In the case in question, the Claimant was offered a job with NHS England, subject to satisfactory references.
NHS England requested a reference from the Claimant’s previous employer, Coventry City Council, which the Council supplied. On receipt of the reference, NHS England telephoned the Council to obtain more information. In that telephone call, the Council’s representative explained that the Claimant had had lengthy periods of sickness absence during her employment with them. After the NHS England employee outlined the responsibilities of the new role, the Council representative allegedly said that she would not employ the Claimant in such a role and she did not think the Claimant would be able to undertake it.
Following the verbal reference, NHS England withdrew the job offer to the Claimant and the Claimant brought claims of disability discrimination against both Coventry City Council (for the verbal reference) and NHS England (for withdrawing its job offer).
The claims were dismissed by the ET as it did not consider that the Claimant had proved the necessary link between the Council’s adverse assessment of her in the telephone call and her sickness absence.
Upholding the Claimant’s appeal, the EAT explained that when a disabled job applicant’s offer of employment is withdrawn, following a negative verbal reference from their former employer, a tribunal should consider whether sickness absence arising out of disability played any part in the negative assessment of the applicant.

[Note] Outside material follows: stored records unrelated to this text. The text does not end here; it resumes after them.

crystal; symmetry; system; functional; remark; result
Pd2In3; P-3m1; Nb substituting for Pd, 1 in 12; HISS; -; average DOS within approximately ±0.4 eV of the Fermi level 0.265 states/eV per atom
HgGa2S2Se2; P1; -; sX-LDA; -; "calculated widest band gap in the vicinity of the Fermi level 1.870 eV; calculated gap between the highest occupied and lowest unoccupied levels 1.870 eV"
ordered V2Mo0.5W0.5Ni; Cmmm; -; PET-OMat-S (machine-learned potential); -; mean atomic volume 13 Å^3/atom
Ta-Pd compound Ta4Pd; Fmmm; (0 1 0) facet, 9.0 Å thick film; HISS; doubtful: it includes the strain energy of another functional's geometry; E_surf 2.6 J/m2
ZrMoO4; I41/amd; -; HSE06; -; m_e* 0.91 m0
lutetium zinc oxide Lu2ZnO4; C2/m; Al_Zn defect, on 1 of 4 sublattice sites; r2SCAN; -; "cell spin magnetic moment 1 μ_B; highest spin magnetic moment among all atomic sites 0.079 μ_B"
magnesium zinc oxide Mg2ZnO3; P4/nmm; (1 0 0) facet, 9.0 Å thick film; HSE12s; -; calculated minimum direct band gap 2.780 eV
Sr-Pd-Bi compound SrPd4Bi2; -; slab model of the (001) surface, ca. 11 Å thick, in the ordered crystal's own setting, outermost Bi sites occupied by Sn; PBEsol; -; average DOS within approximately ±0.2 eV of the Fermi level 0.568 states/eV per atom
Y-Ni-Al-Tl compound YNi3AlTl; Imma; -; PET-OMat-S (machine-learned potential); -; mean atomic volume 16 Å^3/atom
Y-V-Al compound YV2Al4; I4/mmm; (1 0 1) facet, 8.2 Å thick film; r2SCAN; -; average DOS within approximately ±0.2 eV of the Fermi level 0.802 states/eV per atom
Sn2Si2CGe3; Cmm2; neutral C vacancy (next to 4 Sn), 32-atom cell; r2SCAN; -; "average outward displacement of the defect's nearest neighbors -0.122 angstrom; maximum host-atom displacement 0.257 angstrom"
barium copper oxide Ba2Cu3O5; Cmmm; (1 0 0) facet, 7.9 Å thick film; PBEsol; -; E_surf 0.7 J/m2
3C-SrIrO3 (1 0 0) surface; -; 5.6 Å thick film; HSE06; doubtful: it includes the strain energy of another functional's geometry; E_surf 1.2 J/m2
gold indium germanide Au8In2Ge; Immm; (0 0 1) facet, 17.7 Å thick film; r2SCAN; -; calculated band gap 0.0 eV
scandium copper oxide ScCu2O4; I4_1/a; He_i[0] defect, supercell size: 28 atoms, reference: pure elements; PBEsol; -; E_f 2.7 eV
V2O5; P-1; Re substituting for V (5-fold site), 1 in 8; rVV10; doubtful; energy of substitution 2.8 eV
lanthanum iridium boride La2Ir5B4; Fmmm; Co_Ir defect (site 2 of 3), on 1 of 15 sublattice sites; PBEsol; -; energy of substitution 0.5 eV
Li3Hg2In3Se3S5; P1; -; r2SCAN; -; calculated band gap 1.6 eV
YNbAsO; P4/nmm; -; PBEsol+DMFT; -; "largest screened d-shell local moment in the paramagnetic phase 0.157 μ_B; largest instantaneous d-shell moment m_inst 1.728 μ_B; quasiparticle mass renormalisation 1.127"
GaSO3H; P-1; -; HSE06; doubtful: it includes the strain energy of another functional's geometry; ΔH_f -1.1 eV per atom
ordered Mg0.5Hg0.5I (11-20) surface; R-3m; 12.3 Å thick film; LDA; -; ionization potential 5.3 eV
chalcopyrite magnesium silicon diphosphide; -; Y_Mg defect, on 1 of 10 sublattice sites; mBJ; doubtful; "cell spin magnetic moment 0.333 μ_B; highest spin magnetic moment among all atomic sites 0.104 μ_B"
scandium indium gallium nitride Sc2In3GaN6; C2/m; -; HSE06; -; calculated minimum direct band gap 1.699 eV
In5GaP4As2; P-4m2; S_P defect (next to 4 In), on 1 of 8 sublattice sites; r2SCAN; -; "cell parameter a 4.191 angstrom; lattice parameter c 17.75 angstrom; average distance from the dopant site to its 4 nearest neighbors 2.639 angstrom; relative change in volume per atom 1.278 %"
CoPt2; I4/mmm; (100) surface, 5.4 Å film; r2SCAN; -; work function φ 5.2 eV
Sr2SbBr (1 0 0) surface; I4_1/amd; 9.7 Å thick film; PBEsol; -; CBM depth below vacuum 2.4 eV
LaHS2 (1 1 0) surface; P2_1/m; 10.1 Å thick film; PBEsol; -; "separation of the film's two opposite outermost atomic planes 8.818 angstrom; minimum interatomic distance 1.361 angstrom"
hafnium nickel aluminum antimonide Hf2Ni2AlSb; Fdd2; -; r2SCAN; -; "calculated widest band gap in the vicinity of the Fermi level 0.638 eV; calculated gap between the highest occupied and lowest unoccupied levels 0.638 eV"
Sr-Mg-La-In compound SrMgLaIn; P4mm; (1 1 0) facet, 5.6 Å thick film; r2SCAN; -; "average nearest-neighbor distance 3.337 angstrom; separation of the film's two opposite outermost atomic planes 3.394 angstrom; minimum interatomic distance 3.259 angstrom"
LaRuAsO (1 0 0) surface; P4/nmm; 8.2 Å thick film; PBEsol; -; work function φ 3.7 eV
Mg-Pd-Ga compound Mg2PdGa3; P6_3/mmc; (10-10) facet, 13.6 Å thick film; GAM; doubtful: it includes the strain energy of another functional's geometry; E_surf 0.6 J/m2
Mg-Y-Pd compound Mg2YPd3; P4/mmm; Ca_Y defect, on 1 of 4 sublattice sites; r2SCAN; -; "cell parameter a 3.279 angstrom; lattice parameter c 9.838 angstrom; average distance from the dopant site to its 14 nearest neighbors 3.137 angstrom; relative change in volume per atom -0.358 %"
{"compound": "BaHfSn2O7", "space_group": "Imma", "system": "on the lattice of BaHfTi2O7", "method": "r2SCAN", "⟨dNN⟩ [Å]": 2.050, "⟨dNN⟩ (Sn site, 6-fold coordination) [Å]": 2.022}
{"compound": "ordered Si0.5Ge0.5", "space_group": "No. 187", "method": "PET-OMat-S (machine-learned potential)", "lowest zone-centre optic mode frequency (negative when imaginary) [cm-1]": 75.78}
{"compound": "N3 Na3 W1", "space_group": "No. 9", "system": "under biaxial strain of +1% in the (010) plane", "method": "PBEsol", "electron effective mass m* [m0]": 0.76}
{"compound": "HfS2 (hafnium disulphide)", "system": "two-dimensional crystal", "method": "LDA", "⟨dNN⟩ [Å]": 2.511, "z_max − z_min of the atomic positions [Å]": 2.877, "lattice parameter a [Å]": 3.564, "⟨dNN⟩ (Hf site, 6-fold coordination) [Å]": 2.511}
{"compound": "PbZrO3 (lead zirconium oxide)", "space_group": "No. 62", "system": "uniaxial strain ε = +1% along [010]", "method": "PBEsol", "strain energy per atom [meV atom⁻¹]": 0.671, "uniaxial stress (tension positive) [GPa]": 1.809}
{"compound": "Fe7W", "space_group": "Im-3m", "method": "PW91", "volume per atom [Å^3/atom]": 12}
{"compound": "LiZn2O3", "space_group": "C2/c", "system": "-0.8% uniaxial strain along [010]", "method": "r2SCAN", "remark": "doubtful", "average DOS within approximately ±0.4 eV of the Fermi level [states/eV per atom]": 0.563}
{"compound": "Ba3 Mo1 O9 V2", "space_group": "No. 1", "method": "PBE+U", "net spin moment [Bohr magnetons per atom]": 0.3}
{"compound": "H1 I1 V1", "space_group": "No. 194", "system": "under 4 GPa pressure", "method": "AM05", "net spin moment [Bohr magnetons per atom]": 1.0}
{"compound": "H4 Mg1 O4 Zn1", "space_group": "No. 12", "system": "uniaxial strain ε = -0.75% along [010]", "method": "PBE+D3(BJ)", "strain energy per atom [meV atom⁻¹]": 0.192, "uniaxial stress (tension positive) [GPa]": -1.018}
{"compound": "Ga1 In1 S1 Se1", "space_group": "No. 187", "system": "under biaxial strain of +1.5% in the (0001) plane", "method": "r²SCAN+D4", "calculated E_gap [eV]": 0.9}
{"compound": "Nb1 O8 Ta1 V2", "space_group": "No. 12", "system": "+3% [100] uniaxial strain, lateral dimensions fixed", "method": "PBE", "calculated E_gap [eV]": 0.0}
{"compound": "Bi1 Sb1 Se3", "space_group": "No. 9", "system": "under biaxial strain of -2% in the (100) plane", "method": "revPBE", "calculated E_gap [eV]": 0.7}
{"compound": "Li2 Nb1 O6 Ta1", "space_group": "No. 146", "system": "shear strain of +1.5% between the [11-20] and [0001] directions", "method": "LDA", "electron effective mass m* [m0]": 1.12}
{"compound": "ordered In0.5Ga0.5P", "space_group": "No. 43", "method": "GFN1-xTB (tight binding)", "volume per atom [Å^3/atom]": 24}
{"compound": "Nb1 Ru2 Ti1", "space_group": "No. 225", "system": "under 5 GPa pressure", "method": "PBEsol", "lattice parameter a [Å]": 6.146, "mass density [g/cm³]": 9.809, "⟨dNN⟩ [Å]": 2.661, "shortest Nb–neighbor distance in the first coordination shell [Å]": 2.661, "longest Nb bond length in the first coordination shell [Å]": 2.661, "relative change in volume ΔV/V0 [%]": -1.937}
{"compound": "Ag2 Li1 Pb1", "space_group": "No. 225", "system": "lattice fixed to that of LiAg2Sn", "method": "PBE", "lowest zone-centre optic mode frequency (negative when imaginary) [cm-1]": 91.76}
{"compound": "Al1 Nb2", "space_group": "No. 194", "method": "PW91", "ΔHf [eV atom⁻¹]": -0.2}
{"compound": "Cu2 Ta1 Zr1", "space_group": "No. 51", "method": "PET-OMat-S (machine-learned potential)", "ΔHf [eV atom⁻¹]": 0.0}
{"compound": "Al2 Ca1 O6 Zr1", "space_group": "No. 155", "method": "HSE06@PBE", "calculated E_gap [eV]": 5.7}
{"compound": "BaSnHf2O6", "space_group": "P4/mmm", "method": "PBEsol", "lowest zone-centre optic mode frequency (negative when imaginary) [cm-1]": -130.6}
{"compound": "Li2 Si1", "space_group": "No. 166", "system": "uniaxial strain ε = -3% along [0001]", "method": "PBE", "average DOS within approximately ±0.2 eV of the Fermi level [states/eV per atom]": 0.197}
{"compound": "ordered Mg0.75Zn0.25O", "space_group": "No. 166", "system": "uniaxial strain ε = +1% along [11-20]", "method": "PBE", "lowest zone-centre optic mode frequency (negative when imaginary) [cm-1]": 108.5}
{"compound": "Ni1 Ru1", "space_group": "No. 123", "system": "lattice fixed to that of NiCu", "method": "revPBE", "average DOS within approximately ±0.2 eV of the Fermi level [states/eV per atom]": 1.263, "mean carrier speed at the Fermi energy [10⁵ m/s]": 3.969, "maximum site-projected spin moment [Bohr magnetons]": 0.000}
{"compound": "Hf1 Pt1 Se4", "space_group": "No. 10", "method": "PET-OMAD-S+D3(BJ) (machine-learned potential)", "volume per atom [Å^3/atom]": 21}
{"compound": "Pt1 S2 Se2 Zr1", "space_group": "No. 10", "method": "PBE+D3(BJ)", "remark": "without LO-TO splitting", "top zone-centre optical mode [cm-1]": 311}
{"compound": "As1 Hg1 N1 Si1", "space_group": "No. 156", "method": "PBE", "volume per atom [Å^3/atom]": 19}
{"compound": "CoCu", "space_group": "P-6m2", "method": "optB86b-vdW", "net spin moment [Bohr magnetons per atom]": 0.8}
{"compound": "GaP (gallium(III) phosphide)", "space_group": "No. 166", "system": "under biaxial strain of -0.75% in the (0001) plane", "experimental value": "unstrained GaP (F-43m): electronic permittivity 8.9 (far-infrared ellipsometry); unstrained GaP (sphalerite, F-43m): refractive index 3.37", "method": "PBEsol", "remark": "doubtful", "⟨ε∞⟩": 12.58, "long-wavelength refractive index n∞ averaged over polarisation directions": 3.547}
{"compound": "Mo1 Sb2", "space_group": "No. 58", "system": "lattice fixed to that of CrSb2", "method": "PBEsol", "average DOS within approximately ±0.4 eV of the Fermi level [states/eV per atom]": 0.797}
{"compound": "Bi2S3", "system": "sheet, -1% biaxial strain in its plane", "method": "WC", "ionization potential [eV]": 6.6}
{"compound": "S2 Se1 Zn3", "space_group": "No. 156", "system": "under biaxial strain of +1.5% in the (0001) plane", "method": "optB88-vdW", "electron effective mass m* [m0]": 0.14}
We ran r²SCAN on orthorhombic Al₃PAs₂ [Imm2] and found that its directional harmonic mean hole mass ⟨1/m_h*⟩⁻¹ is 0.299 mₑ.

When rhombohedral ScAlO₃ [R3c] is calculated with r²SCAN, the directional harmonic mean hole mass ⟨1/m_h*⟩⁻¹ is 1.140 mₑ and the largest normal-mode wavenumber at the simulation cell's Brillouin-zone center is 719.4 cm^-1.

We ran r²SCAN on Cd4Mg3Se2Te5 [R3m] and found that its directional harmonic mean hole mass ⟨1/m_h*⟩⁻¹ is 0.370 mₑ.

When orthorhombic Ba₂MgO₃ [Immm] is calculated with r²SCAN+D4 (remark: doubtful), the directional harmonic mean hole mass ⟨1/m_h*⟩⁻¹ is 1.607 mₑ.

When monoclinic SiN₃Cl [P2₁/m] is calculated with GGA-PBEsol, the directional harmonic mean hole mass ⟨1/m_h*⟩⁻¹ is 1.339 mₑ, the Voigt–Reuss–Hill shear modulus is 3.49 GPa, the isotropic Young's modulus in the Voigt–Reuss–Hill (VRH) scheme is 8.83 GPa, the isotropic Poisson ratio (VRH) is 0.264 and the longitudinal wave speed c_L in a polycrystal is 2.431 km/s.

We ran TASK on cubic Na₃AsSe₄ [I4̄3m] and found that its directional harmonic mean hole mass ⟨1/m_h*⟩⁻¹ is 0.865 mₑ.

We ran mBEEF on monoclinic Sn₄Se₅S₃ [Cm] (remark: doubtful) and found that its directional harmonic mean hole mass ⟨1/m_h*⟩⁻¹ is 0.835 mₑ.

When rhombohedral BaVF₆ [R3̄m] is calculated with r²SCAN (remark: doubtful), the directional harmonic mean hole mass ⟨1/m_h*⟩⁻¹ is 8.397 mₑ.

We ran GGA-PBEsol on rhombohedral RbBiSe₂ [R3̄m] (remark: doubtful) and found that its directional harmonic mean hole mass ⟨1/m_h*⟩⁻¹ is 0.731 mₑ.

We ran HSE06 on tetragonal SrVNO₂ [P4mm] (remark: doubtful) and found that its directional harmonic mean hole mass ⟨1/m_h*⟩⁻¹ is 1.336 mₑ.

We ran GGA-PBEsol on cubic Ti₄Ni₃PtGe₄ [P4̄3m] and found that its directional harmonic mean hole mass ⟨1/m_h*⟩⁻¹ is 0.787 mₑ, its Voigt–Reuss–Hill shear modulus is 81.10 GPa, its isotropic Young's modulus in the Voigt–Reuss–Hill (VRH) scheme is 208.3 GPa, its largest normal-mode wavenumber at the simulation cell's Brillouin-zone center is 311.5 cm^-1, its enthalpy of mixing ΔH_mix from the F4̄3m end members TiPtGe and TiNiGe is 18.04 meV atom⁻¹ and its isotropic Poisson ratio (VRH) is 0.284.

When orthorhombic Sr₂CdSe₃ [Immm] is calculated with GGA-PBEsol, the directional harmonic mean hole mass ⟨1/m_h*⟩⁻¹ is 0.541 mₑ, the Voigt–Reuss–Hill shear modulus is 23.32 GPa, the isotropic Young's modulus in the Voigt–Reuss–Hill (VRH) scheme is 60.60 GPa, the isotropic Poisson ratio (VRH) is 0.300 and the longitudinal wave speed c_L in a polycrystal is 3.913 km/s.

We ran HLE17 on Cs2VOF5 [I4mm] (remark: doubtful) and found that its directional harmonic mean hole mass ⟨1/m_h*⟩⁻¹ is 8.174 mₑ.

We ran PBEsol+D3(BJ) on monoclinic SnBr₂I₂ [C2/c] (remark: doubtful) and found that its directional harmonic mean hole mass ⟨1/m_h*⟩⁻¹ is 0.662 mₑ.

We ran optPBE-vdW on NaAuICl [R3m] and found that its directional harmonic mean hole mass ⟨1/m_h*⟩⁻¹ is 1.174 mₑ.

When tetragonal Ba₃SiSe₅ [I4/mcm] is calculated with r²SCAN+D3(BJ), the directional harmonic mean hole mass ⟨1/m_h*⟩⁻¹ is 0.554 mₑ.

We ran r²SCAN on kesterite Ag₂ZnSiS₄ and found that its directional harmonic mean hole mass ⟨1/m_h*⟩⁻¹ is 0.953 mₑ.

We ran GGA-PBEsol on triclinic Sr₂B₂S₅ [P1] and found that its directional harmonic mean hole mass ⟨1/m_h*⟩⁻¹ is 0.940 mₑ, its Voigt–Reuss–Hill shear modulus is 11.86 GPa, its isotropic Young's modulus in the Voigt–Reuss–Hill (VRH) scheme is 30.75 GPa, its isotropic Poisson ratio (VRH) is 0.296, its longitudinal wave speed c_L in a polycrystal is 3.918 km/s and its aggregate shear-wave velocity V_S is 2.108 km/s.

When TeSnO4 [P213] is calculated with r²SCAN+rVV10 (remark: doubtful), the directional harmonic mean hole mass ⟨1/m_h*⟩⁻¹ is 3.517 mₑ.

We ran LDA on orthorhombic BaMgSe₂ [Cmcm] and found that its directional harmonic mean hole mass ⟨1/m_h*⟩⁻¹ is 0.478 mₑ.

When tetragonal Sr₅Bi₂O₂ [P4/mmm] is calculated with r²SCAN, the directional harmonic mean hole mass ⟨1/m_h*⟩⁻¹ is 0.222 mₑ.

When monoclinic AgZnInS₃ [Cm] is calculated with r²SCAN+D4 (remark: doubtful), the directional harmonic mean hole mass ⟨1/m_h*⟩⁻¹ is 1.095 mₑ.

When monoclinic MgTl₂Cl₄ [C2/m] is calculated with r²SCAN, the directional harmonic mean hole mass ⟨1/m_h*⟩⁻¹ is 1.022 mₑ.

We ran r²SCAN on orthorhombic NaCd₂GaSe₄ [Pmn2₁] and found that its directional harmonic mean hole mass ⟨1/m_h*⟩⁻¹ is 0.457 mₑ and its largest normal-mode wavenumber at the simulation cell's Brillouin-zone center is 254.7 cm^-1.

We ran HISS on tetragonal AgMg₂InO₄ [I4̄2m] (remark: doubtful) and found that its directional harmonic mean hole mass ⟨1/m_h*⟩⁻¹ is 1.923 mₑ.

We ran BEEF-vdW on ScAlWO6 [P-31c] and found that its directional harmonic mean hole mass ⟨1/m_h*⟩⁻¹ is 2.213 mₑ, its Voigt–Reuss–Hill shear modulus is 87.72 GPa, its isotropic Young's modulus in the Voigt–Reuss–Hill (VRH) scheme is 223.8 GPa, its elastic stiffness constant C11 is 331.2 GPa and its elastic stiffness constant C12 is 133.3 GPa.

When cubic GaB₃N₄ [P4̄3m] is calculated with GGA-PBEsol, the directional harmonic mean hole mass ⟨1/m_h*⟩⁻¹ is 0.681 mₑ, the Voigt–Reuss–Hill shear modulus is 239.9 GPa, the isotropic Young's modulus in the Voigt–Reuss–Hill (VRH) scheme is 574.3 GPa, the largest normal-mode wavenumber at the simulation cell's Brillouin-zone center is 1012 cm^-1, the enthalpy of mixing ΔH_mix from the F4̄3m end members BN and GaN is 327.6 meV atom⁻¹ and the isotropic Poisson ratio (VRH) is 0.197.

When trigonal CsScSe₂ [P3̄m1] is calculated with GGA-PBEsol, the directional harmonic mean hole mass ⟨1/m_h*⟩⁻¹ is 0.368 mₑ, the Voigt–Reuss–Hill shear modulus is 24.11 GPa, the isotropic Young's modulus in the Voigt–Reuss–Hill (VRH) scheme is 60.67 GPa, the elastic stiffness constant C11 is 71.57 GPa and the elastic stiffness constant C12 is 23.82 GPa.

When cubic perovskite KZnF₃ is calculated with LDA (remark: doubtful), the directional harmonic mean hole mass ⟨1/m_h*⟩⁻¹ is 1.044 mₑ.

When SrCO3 [Imm2] is calculated with rSCAN (remark: doubtful), the directional harmonic mean hole mass ⟨1/m_h*⟩⁻¹ is 3.665 mₑ.

We ran GGA-PBEsol on cubic MgTiRhTl [F4̄3m] and found that its directional harmonic mean hole mass ⟨1/m_h*⟩⁻¹ is 0.858 mₑ, its Voigt–Reuss–Hill shear modulus is 20.33 GPa, its isotropic Young's modulus in the Voigt–Reuss–Hill (VRH) scheme is 57.92 GPa, its elastic stiffness constant C11 is 133.6 GPa and its elastic stiffness constant C12 is 124.8 GPa.

When Sc2Se3 [R-3m] is calculated with r²SCAN+D3(BJ), the directional harmonic mean hole mass ⟨1/m_h*⟩⁻¹ is 0.733 mₑ.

In this case, it was clear to the EAT that the Claimant’s disability related sickness absence played a part in the Council’s assessment of the Claimant’s inability to undertake the job offered by NHS England, and the latter’s decision to withdraw its job offer.
In the EAT’s view, the tribunal should have inferred that the Council’s comments about the Claimant’s unsuitability for the new role were made at least partly because of the Claimant’s absences which were a consequence of her disability and these comments led to NHS England withdrawing its offer of employment.
Accordingly, the Claimant's claim of discrimination arising from disability against both Coventry City Council and NHS England was upheld by the EAT.
This case highlights the potential dangers to employers and prospective employers when providing and requesting references about employees who may have unsatisfactory attendance records as a result of disability.
The recipient of the reference is in a difficult position. If the reference it obtains undermines its confidence in the job applicant’s suitability for the role, its ability to withdraw an offer of employment may be compromised by the knowledge it has of the applicant’s disability from information it is given about his absence record.
In addition, for employers like the one in this case, it is inherently risky to volunteer further information about a prior written reference in a telephone call.